Open pdeperio opened 7 years ago
So, I did a first test on datamanger adding the correction tasks together the checksum, but they take too much time because for each task run over all the runs and in the meanwhile the runs are waiting to be verified. I'll try to create a new session of cax in parallel to check if it work with reasonable time.
Test definitely negative! also if with a new cax process, AddElectronLifetime
and AddGains take a huge amount of time to run over all the runs. On the single run is fast, but using cax --once --config ...
took very long time.
The bottle neck I think is that each task run ever all runs before to pass at next task. maybe could be more efficient do the contrary, for each run do all tasks.
In any case we saturate the RAM (MB) on datamanager computer:
total used free shared buffers cached
Mem: 20424 20423 0 2649 0 17792
-/+ buffers/cache: 2631 17792
Swap: 1024 1023 0
I think this is related to https://github.com/XENON1T/cax/issues/108 and https://github.com/XENON1T/cax/pull/114, which we never understood, (i.e.:
Please review that issue and PR.
Ciao, maybe I found the way to stop the submission of thousand jobs useless with massive-cax.
Basically I made a check on the variables present on RunDB in "processor"
field and I check that all entries of "correction_versions"
are present.
If true the code generate the script to submit the jobs.
Of course another check is if there are the processed and the minitrees files on the local directories on midway and understand where the code is running (which host). I have still to complete the code but since the first test it works.
@lucrlom I think we can raise the memory on xetransfer for the virtual machine xe1t-datamanager if it helps. I run in any case two cax-like sessions (massive-cax and massive-ruciax) with the user xe1ttransfer. Each process needs ~12 GB of memory. I haven't yet understood why these processes need so much memory (it seems a lot to me).
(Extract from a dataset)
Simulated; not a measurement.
{"formula": "GaAs", "space_group": "F-43m", "property": "point defect", "of": {"defect": "interstitial Ta"}, "method": {"name": "DD-RSH-CAM supercell at one k-point, with the atoms relaxed from where r²SCAN left them after a search in PBEsol, and corrected for its size, with r²SCAN's changes of energy in a larger supercell of 128 atoms", "program": "VASP 6.6.1, with our DFT code for the band gap and the permittivities, and pydefect 0.10.1 for the correction", "known_error": "Only four levels of V to Ni in semiconductors were checked, which were 0.5 eV from measured ones on average and up to 1.2; those tests had no larger supercell, no relaxation in the hybrid and no 4d or 5d guest. This method failed a later check on impurities of many sorts, though it would have passed without the cases in Ge. It missed 6 of 24 measured levels, and we allowed at most a fifth. With each missed one put at a band edge, it was off by 19% of the gap on average, and a guess of mid-gap by 28%. That leaves out 82 more, which it hadn't settled or hadn't been run for. Of the 17 in hosts other than Ge it missed 3, and was off by 14%, against that guess's 25%."}, "notes": ["Where Ta has a partly filled d or f shell, its levels are less sure, since its starting structures and spins come from semilocal functionals, and a hybrid too can misplace such a shell.", "Each charge's spin was chosen at a k-point that splits degenerate levels, and in PBEsol unless another came close there, so a higher one may be the true one. Only its likeliest places were calculated, so a lower one may have been missed. Only the nearest neighbours are listed, so longer bonds may be left out.", "Spin–orbit coupling is left out, though it is strong in the 5d shell of Ta, so any level or spin that involves that shell is less sure."], "caution": "Some of these results are doubtful; see the notes after them.", "structure": {"cell": {"a": 5.666}, "sites": [["Ga", "4a", 0, 0, 0], ["As", "4c", 0.25, 0.25, 0.25]], "relaxed_in": "r²SCAN", "starting_structure": "a measured one from the Crystallography Open Database"}, "values": {"host_band_gap_eV": 1.53, "stable_charges": [2, 1, 0], "transition_levels": [{"charges": "+2/+1", "above_valence_band_eV": 1.02, "below_conduction_band_eV": 0.51}, {"charges": "+1/0", "above_valence_band_eV": 1.38, "below_conduction_band_eV": 0.15}], "capture_of_a_carrier": {"charge_before": 1, "captures": "hole", "zero_phonon_line_eV": 1.02, "relaxation_energy_eV": 0.22, "mean_phonon_energy_meV": 23, "huang_rhys_factor": 9.5, "classical_barrier_to_nonradiative_capture_eV": 0.75, "emission_peak_if_radiative_eV": 0.81, "emission_width_at_300_K_eV": 0.26}}, "ground_state": {"method": "r²SCAN", "program": "our DFT code", "energy_above_hull_meV_per_atom": 0, "magnetic_order": "none"}, "notes_on_the_results": {"notes": ["Charges from +5 to −1 were calculated, in a supercell of 54 atoms whose images lie 12.0 Å apart. There, at one mean-value k-point, away from Γ, VASP relaxed 26 defect structures with PBEsol, and then, with r²SCAN, the best at each charge that the defect held. A relaxation stops, often at its first step in the second functional, once it is predicted to gain under 4 meV more in the first or 8 meV in the second, and that gain is counted. One that runs out of steps may have up to 50 meV left. The size correction (after Kumagai and Oba) uses a static permittivity of 13.6.", "VASP then relaxed the perfect cell and seven of the defect's structures in DD-RSH-CAM, on the same lattice. The perfect cell's atoms hardly moved. The valence-band top is the perfect cell's highest level, moved by r²SCAN's step from its k-point to the true top, and the gap of 1.5 eV is DD-RSH-CAM's by our DFT code. DD-RSH-CAM's share of exact exchange falls from 100% at short range to 9% at long range, which is the inverse of the crystal's electronic permittivity, and is half way between at 0.4 Å.", "With r²SCAN, VASP also relaxed the states that are stable or nearly so in a larger supercell, of 128 atoms whose images lie 16.0 Å apart, and corrected them likewise. That changed their energies by −0.04 eV at +3, −0.07 eV at +2, −0.06 eV at +1 and −0.04 eV at 0. DD-RSH-CAM wasn't run in that cell, and its energies at those charges are given the same changes.", "As the Fermi level rises through the gap, the defect's charge goes from +2 to +1, then 0. (+2/+1) lies 1.02 eV above the valence-band top and 0.51 eV below the conduction-band bottom. (+1/0) lies 1.38 eV above the valence-band top and 0.15 eV below the conduction-band bottom. No negative state was found to be stable in the gap (though the crossing (0/−1) lies only 0.39 eV inside the conduction band).", "Counting from the valence-band top, the study from r²SCAN's energies, in HSE06's gap of 1.4 eV, has (+2/+1) at 0.80 eV; (+1/0) at 1.18 eV. That puts (+2/+1) 0.55 eV and (+1/0) 0.18 eV below HSE06's conduction-band bottom.", "At a charge of +2, with three unpaired electrons and 80% of the atoms' spin on one Ta, it has 4 Ga at 2.67 Å and 6 As at 2.83 Å. At a charge of +1, with two unpaired electrons and 78% of the atoms' spin on one Ta, it has 4 Ga at 2.58 to 2.70 Å and 6 As at 2.82 to 2.92 Å. At a charge of 0, with one unpaired electron and 75% of the atoms' spin on one Ta, it has 4 Ga at 2.52 to 2.72 Å and 6 As at 2.80 to 2.88 Å.", "The defect's own relaxation in DD-RSH-CAM gained 0.00 eV at +5, 0.01 eV at +4, 0.04 eV at +3, 0.03 eV at +2, 0.03 eV at +1, 0.03 eV at 0 and 0.02 eV at −1.", "At a charge of +1 the defect can capture a hole from the valence-band top, which frees 1.02 eV. The atoms then move, by 2.3 amu^½ Å in mass-weighted distance, and give 0.22 eV to phonons, so the emission peaks at 0.81 eV. Of that relaxation, 0.06 eV is the correction for the cell's size, mostly for the ions' polarisation beyond it. The motion and its forces are only those within the cell. By the forces that set off that motion, the phonons' mean energy is 23 meV, and so the Huang–Rhys factor is 9.5. That makes the band 0.17 eV wide at half its height in the cold, and 0.26 eV at 300 K. The two states' parabolas cross 0.75 eV up, which is the classical barrier to capture without light. Any error in DD-RSH-CAM's gap passes into these energies. Stiff modes rule the phonons' mean energy, so the Huang–Rhys factor is a lower bound. This isn't the light of a transition within Ta's own d or f shells, which wasn't calculated. This hybrid's light wasn't checked against measurement.", "In r²SCAN another spin lay about as low at a charge of +1. The hybrid may not have been run with that spin, so such a charge may be more stable than it seems here.", "The functionals r²SCAN, HSE06 and DD-RSH-CAM agree that this defect can turn positive (a donor level), and that it is stable at a charge of +2, +1 and 0. A level counts here however deep it is, and needn't dope the crystal. Of the levels that can be compared, (+2/+1) differs most: r²SCAN, HSE06 and DD-RSH-CAM put it 59%, 71% and 67% of the way up their gaps, and differ by 12% of the gap. These results aren't independent: each hybrid starts from r²SCAN's structures and spins and tries no other charge, and r²SCAN takes HSE06's band edges.", "Across a series of dopants between the atoms in this crystal, r²SCAN, HSE06 and DD-RSH-CAM mostly agree on the trend of the levels that all three give as values. Among 16 dopants, 66 pairs of those levels have the same charges and lie at least 5% of the gap apart in some functional, and all three put 65 of these pairs in the same order. That leaves out any level that one of them doesn't settle, on which they may agree less. On whether a dopant can turn positive, negative, both or neither anywhere in the gap, they agree for 18 of the 18 whose stable charges all three give.", "The remaining notes are on the crystal's structure and ground state.", "At its size, the gap in r²SCAN is typically 20 to 40% too narrow, by our tests, and can be under half the real one."]}, "run_times": {"this_property": ["Our DFT code, r²SCAN DFPT permittivity and Born charges with their ground state (2 atoms, 8×8×8 k-mesh, further k-points of its own for the field's response): 8 s on 4 vCPUs (Intel Xeon).", "Our DFT code, RPA@r²SCAN dielectric matrix at one q-point with its ground state (2 atoms, 2×2×2 k-mesh, 408 empty bands, 150 eV screening cutoff): 3 s on 4 vCPUs (Intel Xeon).", "Our DFT code, DD-RSH-CAM single point (2 atoms, 7×7×7 k-mesh): 7 s on 16 vCPUs (Intel Xeon).", "Our DFT code, DD-RSH-CAM's screened stand-in single point with band energies (2 atoms, 7×7×7 k-mesh, bands at 1 k-point): 9 s on 16 vCPUs (Intel Xeon).", "Our DFT code, r²SCAN single point (2 atoms, 6×6×6 k-mesh): 3 s on 4 vCPUs (AMD EPYC).", "Our DFT code, HSE06 single point with band energies (2 atoms, 7×7×7 k-mesh, bands at 1 k-point): 8 s on 16 vCPUs (AMD EPYC).", "Our DFT code, r²SCAN single point with band energies (2 atoms, 7×7×7 k-mesh, bands at 4 k-points): 4 s on 4 vCPUs (AMD EPYC).", "Our DFT code, r²SCAN DFPT Γ-point phonons, permittivity and Born charges with their ground state (2 atoms, 8×8×8 k-mesh, further k-points of its own for the field's response): 16 s on 4 vCPUs (Intel Xeon).", "pydefect, finite-size charge corrections, 42 runs: 1 to 3 s each on 4 vCPUs (AMD EPYC), summing to 90 s.", "Its runs, timed or not, include those on the perfect crystal, and the semilocal search for the defect's structures."]}}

We need to reduce the number of short jobs being submitted on Midway. Some possible solutions that may or may not be combined:
Bundling runs (which should be fine since we're not running very long pax processing anymore) so each job runs longer,
Using job arrays to reduce number of jobs scheduler handles (I think),
Running Corrections locally (this seems to be fast now after previous hax improvements) and implementing local checks for intensive processes (e.g.
AddChecksum
,ProcessBatchQueueHax
) before submitting jobs that actually run those tasks.Add minitrees to RunsDB, to facilitate the local checking in 3.